His concern with the Trump administration, he adds, “is that either by sheer ignorance or, worse, maliciousness, enforcement will be arbitrary, ham-fisted, and unfair. This would not be good for my clients, it would not be good for business, and it would not be good for the immigration system that is already stretched thin as it is.” (There has been, he says, a 300% increase in removal cases in the last four years in the Baltimore Immigration Court alone.)
The Supreme Court, Crandell adds, is “another wild card.”
“I am sad,” he tells us. “I am uncertain. And I am frightened.”
It’s tought to overstate, too, the deep grief and anguish that immigration attorneys have expressed over the possible future of their clients, and the nation itself.
“I’m as shocked as anyone else,” says David Leopold, an immigration attorney in Cleveland and the past president of the American Immigration Lawyers Association. “I wake up every morning and have to remind myself this is true. I feel like I’ve lost a family member. That kind of loss.”
Leopold, too, worries that enforcement of existing laws could be wholly unpredictable. There’s precedent for it, he points out: the enormous immigration raid on a slaughterhouse in Postville, Iowa in 2008, which resulted in some 400 people being arrested for being undocumented. Of those, around 300 were criminally charged and served prison sentences before being permanently deported.
“You see stories about how families fled into the basement of churches because there was a raid and people were terrified,” Leopold says. “It instills fear in communities.”
So many immigrants right now are also in a daze or a panic, he says, and it will take time before they’re able to make rational decisions.
“Right now people are shocked and stunned at the reality that Donald Trump will take the oath of office in January,” he says, “Given the campaign, given the extremist xenophobic nativist rhetoric. I think people are grieving and also trying to get to the point where they can make rational decisions based on the situation.”

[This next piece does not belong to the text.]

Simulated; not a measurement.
{"formula": "Rb2ScNp3O12", "space_group": "C2/m", "property": "relaxed structure and formation energy", "method": {"name": "r²SCAN+U (U = 1 eV on Np)", "program": "dft", "known_error": "On 18 oxides and halides of Np and Pu in our tests, each left out of the fit of its elements' energies, it missed measured formation enthalpies by 0.04 eV per atom on average, but, partly against estimated enthalpies, it put some halides 0.05 to 0.27 too low."}, "notes": ["A learned potential took the relaxation's first steps, and DFT finished it. No distortion of lower symmetry was looked for, except any that an order of spins or orbitals brings, so the crystal may be unstable against one.", "The values with spin–orbit coupling rest on a further run, with no atom moved and the spins started along c. All the others leave it out.", "The hull is built from a list of measured and predicted phases of these elements, in the same method. Most of those were relaxed by a learned potential and then loosely by DFT, which in a few left the potential's cell as it was.", "The energies of the metals with a U, and of O₂, F₂ and Cl₂, each have a shift that is fitted to measured formation enthalpies.", "A label such as Np1 counts that element's sites, in the structure's order.", "The formation energy is relative to bcc Rb, hcp Sc (ferromagnetic in r²SCAN, unlike the real metal; the moments lower that metal by about 40 meV per Sc atom), Np's fitted energy and O₂'s fitted energy.", "Our list of phases has no other structure of this formula, so none was compared.", "The moments on neptunium are the spins alone, without the orbital moment, which opposes the spin and is usually as large or larger. The real moments on neptunium, and their order, may be quite different, or they may vanish.", "Neptunium has no stable isotope, so this crystal is radioactive.", "The formation energy isn't corrected for spin–orbit coupling.", "In our tests on NpO₂ and PuO₂, the gap in r²SCAN+U was 0.9 to 1.4 eV too narrow (against the measured gaps in McCleskey et al., J. Appl. Phys. 113, 013515, 2013).", "With spin–orbit coupling a gap in r²SCAN+U is usually too narrow, so it needn't be nearer the real one than the gap without.", "r²SCAN+U can choose the wrong magnetic order, or give one to a crystal that really has none.", "With a U, an order of the f orbitals can distort a crystal far more than it really does."], "caution": "Some of these results are doubtful; see the notes after them.", "structure": {"cell": {"a": 12.775, "b": 7.831, "c": 7.558, "beta": 121.85}, "sites": [["Rb", "4i", 0.3832, 0, 0.6498], ["Sc", "2a", 0, 0, 0], ["Np", "2c", 0, 0, 0.5], ["Np", "4e", 0.25, 0.25, 0], ["O", "4i", 0.0618, 0, 0.3177], ["O", "4i", 0.3219, 0, 0.0673], ["O", "8j", 0.1242, 0.1878, 0.6742], ["O", "8j", 0.1279, 0.1929, 0.0641]], "relaxed_in": "r²SCAN+U (U = 1 eV on Np)", "before_relaxation": {"source": "a calculated one from the Alexandria database", "space_group": "R-3m", "cell": {"a": 7.904, "c": 18.22}, "sites": [["Rb", "6c", 0, 0, 0.3738], ["Sc", "3a", 0, 0, 0], ["Np", "9d", 0.5, 0, 0.5], ["O", "18h", 0.1285, 0.8715, 0.1903], ["O", "18h", 0.1284, 0.8716, 0.9358]]}}, "values": {"formation_energy_eV_per_atom": -2.846, "energy_above_hull_meV_per_atom": 55, "band_gap_eV": 1.51, "gap_is_direct": true, "least_direct_gap_eV": 1.51, "density_g_per_cm3": 5.79, "volume_Å3_per_atom": 17.84, "magnetic_order": "antiferromagnetic", "kind_of_order_is_decided_in_this_method": true, "net_moment_μB_per_formula_unit": 0.0, "band_gap_with_spin_orbit_eV": 1.09, "dimensions_of_bonding": 3, "is_polar": false, "nearest_neighbours_Å": {"Np–O": 1.91, "Sc–O": 2.09, "Rb–O": 3.2}, "neighbours": {"Rb": "9 O at 3.20 to 3.71 Å [6 more O at 3.86 to 3.96 Å]", "Sc": "6 O at 2.09 Å [ScO₆ octahedron]", "Np1": "6 O (2 at 1.92 and 4 at 2.05 Å) [NpO₆ octahedron]", "Np2": "6 O (2 at 1.91, 2 at 2.11 and 2 at 2.17 Å) [NpO₆ octahedron, uneven bonds]", "O1 and O4": "1 Np at 1.91 to 1.92 Å, 1 Sc at 2.09 Å and 1 Rb at 3.29 to 3.50 Å", "O2": "2 Np at 2.11 Å (137° apart) and 2 Rb at 3.20 and 3.63 Å", "O3": "2 Np at 2.05 and 2.17 Å (138° apart) and 2 Rb at 3.43 and 3.71 Å"}, "shortest_distances_of_other_pairs_Å": {"Sc–Np": 3.75, "Np–Np": 3.92}, "lowest_mixture_of_other_formulas": [{"formula": "Rb2Np2O7", "space_group": "Imma", "share_of_atoms": 0.611, "formation_energy_eV_per_atom": -2.801, "structure_is_by_analogy": true}, {"formula": "Sc2NpO6", "space_group": "P4_2/mnm", "share_of_atoms": 0.25, "formation_energy_eV_per_atom": -3.494, "structure_is_from": "Alexandria"}, {"formula": "NpO3", "space_group": "I4/mcm", "share_of_atoms": 0.111, "formation_energy_eV_per_atom": -2.846, "structure_is_by_analogy": true}, {"formula": "O2", "share_of_atoms": 0.028}], "energy_above_that_mixture_meV_per_atom": 55}, "notes_on_the_results": {"notes": ["The crystal's relaxation began in space group R-3m with 18 atoms in the primitive cell, and didn't keep that symmetry.", "Through its 6 O, Sc shares corners with 6 Np. Through its 6 O, each Np shares corners with 2 Sc and 4 Np (Np–O–Np 137 to 138°). That count leaves out Rb.", "Occupations of the f shells' natural orbitals, out of 1 for each spin, with U = 1 eV on Np: Np2, majority 1.00, 0.49, 0.32, 0.27, 0.15 × 2, 0.10 and minority 0.40, 0.23, 0.20, 0.14, 0.13, 0.10, 0.00; Np1, 0.47, 0.35, 0.34, 0.22, 0.21, 0.20, 0.00 in both spins. These 5f orbitals are found without spin–orbit coupling, which would mix them, so the real states are combinations of them.", "The electrons with a U may settle in several states, and this is the lowest that a search found in this cell. The orbitals with a U have less symmetry than the starting structure, and the atoms were free to follow.", "The band gap is direct, at Γ. The conduction bands are as low at the zone-boundary point k = (1, 0, −0.5), to within 0.01 eV. Here k is in the reciprocal axes of the conventional cell."]}, "run_times": {"relaxation_and_ground_state": ["The learned potential PET-OMat, first guess at the structure, which DFT may not use (18 atoms): 9 s on 4 vCPUs (AMD EPYC).", "r²SCAN+U single point, 10 runs (18 atoms): from 52 s (3×3×3 k-mesh, spin-polarised) to 2.0 min (36 k-points, spin-polarised, light settings) on 4 vCPUs (Intel Xeon), summing to 12 min.", "r²SCAN+U single point, 11 runs (spin-polarised): from 19 s (18 atoms, 3×3×3 k-mesh, light settings) to 2.4 min (18 atoms, 5×5×5 k-mesh) on 16 vCPUs (Intel Xeon), summing to 9.6 min.", "r²SCAN+U search for the lowest filling of the orbitals, 3 runs (18 atoms, 2×2×2 k-mesh, spin-polarised, light settings): 79 s to 7.5 min each on 4 vCPUs (Intel Xeon), summing to 16 min.", "r²SCAN+U relaxation, 2 runs (18 atoms, spin-polarised): 2.0 min (3×3×3 k-mesh, 7 steps) and 4.9 min (4×4×4 k-mesh, 8 steps) on 16 vCPUs (Intel Xeon).", "r²SCAN+U single point with band energies, 3 runs (18 atoms, spin-polarised): from 33 s (24 k-points, bands at 15 k-points) to 2.4 min (5×5×5 k-mesh, bands at 125 k-points) on 16 vCPUs (Intel Xeon), summing to 4.4 min.", "r²SCAN+U+SOC single point with band energies, 2 runs (18 atoms, 24 k-points): 3.0 min (bands at 15 k-points) and 20 min (with a search for the band edges over many further k-points) on 16 vCPUs (Intel Xeon).", "Together these used 14 vCPU-hours."]}}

Leopold also warns that if you plan to donate to an immigrants rights group, it’s important to make sure they’re reputable, well-known, established groups. (Jezebel has a long list of reputable organizations you can donate to, covering both immigrant rights and other concerns.)
“People need to be careful,” he says. He points out one common type of fraud perpetrated on Spanish-speaking immigrants. “You’ve got notarios, people who hold up signs saying, ‘I’m a notary public and I can help you.’ That happens because in Latin America a notary is higher than a lawyer in some of those countries. Here a notario is a functionary, not competent to give legal advice. The point I’m trying to make is that in a dire situation like this, there are predators.” (The American Bar Association has more about notario fraud and information on resources for its victims.)
Leopold and the other attorneys all say they’re trying to balance some measure of hope with a crushing sense of the darkest possibilities of a Trump presidency.
“I have to take Trump at his word,” he says. “And his word was that Mexicans are rapists and that he’s going to ban Muslims and that he’s going to stop immigration and on and on. And until he shows me otherwise, I’m prepared for that.”